6. Backs of cards (optional)

You also need to make or purchase some Poke ball bean bags (or something that will land on the larger Pokemon character pictures.

How to set up:

1. Cut out a Primary Presentation song strip and stick it under a larger Pokemon Character. You can choose which song strip goes with which character. Continue until all your songs are assigned.
2. Cut out cards and backs. I usually paste the front of the cards on to the backs lightly before laminating. I am computer challenged, so I can’t guarantee the fronts will match up with the backs if you try and print double sided. I wouldn’t recommend it. The idea is so that the front of the cards aren’t see through.
3. Wonder how on earth to get Pokeball bean bags. Use any bean bags if you’re stuck. Or Hacky Sacks. Whatever will land on the Pokemon characters.  I hand sewed my own.

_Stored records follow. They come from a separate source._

Relaxed structures from a DFT study of MoO2I2 adsorbed on Si-terminated hexagonal MoSi2(10-11)

They can include metastable forms and reference structures, such as a clean host or a free molecule. Learned potentials proposed many of the starting structures, and made any amorphous part.

A slab (I2Mo19O2Si42), relaxed in rev-vdW-DF2 with the first 27 atoms held:
65
Lattice="10.3614 0 0 -1.1248 10.3002 0 0 0 22.5" pbc="T T F"
Si 4.466 0.665 6
Si 9.451 2.389 6.018
Si 7.545 4.098 6
Si 2.169 5.822 6.018
Si 0.262 7.532 6
Si 5.248 9.255 6.018
Si 1.502 1.751 6.596
Si 4.58 5.184 6.596
Si 7.659 8.617 6.596
Si 7.383 1.099 7.139
Mo 5.476 2.832 7.148
Si 0.1 4.532 7.139
Mo 8.555 6.265 7.148
Si 3.179 7.965 7.139
Mo 1.273 9.699 7.148
Mo 9.818 0.487 7.717
Mo 2.536 3.92 7.717
Mo 5.614 7.354 7.717
Si 3.408 1.566 8.296
Mo 8.417 3.292 8.287
Si 6.487 4.999 8.296
Mo 1.134 6.726 8.287
Si -0.796 8.433 8.296
Mo 4.213 10.159 8.287
Si 0.491 2.657 8.839
Si 3.57 6.09 8.839
Si 6.649 9.524 8.839
Si 1.385 0.367 9.376
Si 6.376 2.096 9.416
Si 4.466 3.803 9.369
Si 9.442 5.565 9.424
Si 7.541 7.231 9.383
Si 2.158 8.945 9.418
Si 8.777 1.473 10.076
Si 1.47 4.902 10.064
Si 4.583 8.346 10.075
Si 4.305 0.792 10.492
Mo 5.459 5.986 10.492
Mo 8.502 9.401 10.471
Mo 2.325 2.517 10.557
Si 7.319 4.219 10.568
Si 0.087 7.696 10.586
Mo 9.754 3.664 11.087
Mo 6.727 0.201 11.214
Mo 2.542 7.059 11.17
Mo 5.242 3.03 11.607
Mo 1.055 9.901 11.614
Mo 8.397 6.486 11.681
Si 0.249 1.251 11.816
Si 3.339 4.689 11.827
Si 6.481 8.149 11.809
Si 3.477 9.284 12.233
Si 7.649 2.405 12.34
Si 0.482 5.968 12.356
Si 3.519 1.488 12.712
Si 1.282 3.65 12.681
Si 8.796 0 12.843
Si 9.363 8.62 12.837
Si 5.86 5.006 12.936
Si 4.57 6.937 12.852
O 7.463 5.52 13.365
O 8.212 3.001 13.809
Mo 9.193 4.67 13.786
I 0.955 2.984 15.12
I -0.523 6.517 15.646

A slab (I2Mo19O2Si42), relaxed in rev-vdW-DF2 with the first 27 atoms held:
65
Lattice="10.3614 0 0 -1.1248 10.3002 0 0 0 22.5" pbc="T T F"
Si 4.466 0.665 6
Si 9.451 2.389 6.018
Si 7.545 4.098 6
Si 2.169 5.822 6.018
Si 0.262 7.532 6
Si 5.248 9.255 6.018
Si 1.502 1.751 6.596
Si 4.58 5.184 6.596
Si 7.659 8.617 6.596
Si 7.383 1.099 7.139
Mo 5.476 2.832 7.148
Si 0.1 4.532 7.139
Mo 8.555 6.265 7.148
Si 3.179 7.965 7.139
Mo 1.273 9.699 7.148
Mo 9.818 0.487 7.717
Mo 2.536 3.92 7.717
Mo 5.614 7.354 7.717
Si 3.408 1.566 8.296
Mo 8.417 3.292 8.287
Si 6.487 4.999 8.296
Mo 1.134 6.726 8.287
Si -0.796 8.433 8.296
Mo 4.213 10.159 8.287
Si 0.491 2.657 8.839
Si 3.57 6.09 8.839
Si 6.649 9.524 8.839
Si 1.386 0.361 9.386
Si 6.365 2.079 9.426
Si 4.465 3.799 9.379
Si 9.453 5.527 9.417
Si 7.542 7.24 9.375
Si 2.174 8.995 9.439
Si 8.791 1.482 10.077
Si 1.481 4.886 10.065
Si 4.556 8.35 10.077
Mo 2.349 2.522 10.47
Si 7.382 4.239 10.495
Si 0.022 7.666 10.529
Mo 8.537 9.425 10.5
Si 4.305 0.803 10.574
Mo 5.377 5.959 10.579
Mo 2.404 7.062 11.124
Mo 6.748 0.208 11.195
Mo 9.814 3.625 11.211
Mo 5.264 3.041 11.612
Mo 8.329 6.471 11.612
Mo 1.142 9.94 11.677
Si 0.324 1.268 11.805
Si 3.338 4.677 11.817
Si 6.423 8.139 11.879
Si 7.697 2.444 12.245
Si 0.352 5.863 12.375
Si 6.614 4.922 12.725
Si 3.629 9.768 12.662
Si 3.229 1.793 12.816
Si 1.526 3.462 12.845
Si 4.439 7.129 12.766
Si 8.813 0.053 12.88
Si 9.059 8.444 12.924
O 0.295 8.878 13.355
Mo 2.136 7.946 13.484
O 3.743 6.875 14.224
I 0.662 6.088 15.116
I 3.279 10.037 15.355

Variations: The teacher turns over the cards, and has some children help throw the pokeball bean bags.


Pokemon characters

Pokemon Go Sing backs for poke ball number cards

Pokemon Go Sing backs for Presentation Song Pokemons

Pokemon Go Sing backs mixed three of each

Pokemon Go Sing cards and backs

Pokemon Go Sing cards characters and poke ball numbers

Pokemon Go Sing sign

Pokestop Poster

Presentation Songs

I played this last week as my last revision before our Presentation Practices, and it was a huge success.  It had the full approval of my Primary Presidency, and EVERY single child was involved, including those who usually do not like to participate.  WOW!


The children in my primary didn’t want to sing as someone was throwing the pokebags, so we waited until the Pokémon had a pokebag on it, then we sang the song.  We had one child with special needs (who usually won’t leave their chair) come and acted as a ‘catcher’ each time a pokebag was thrown and missed, and return them to me.  Another returned the ‘caught’ Pokémon pictures to me.  It was a great way to get children with ASD involved!


The children did sing the songs beautifully though.  I thought they’d by hyper, but they weren’t.  They were very much engaged the entire time.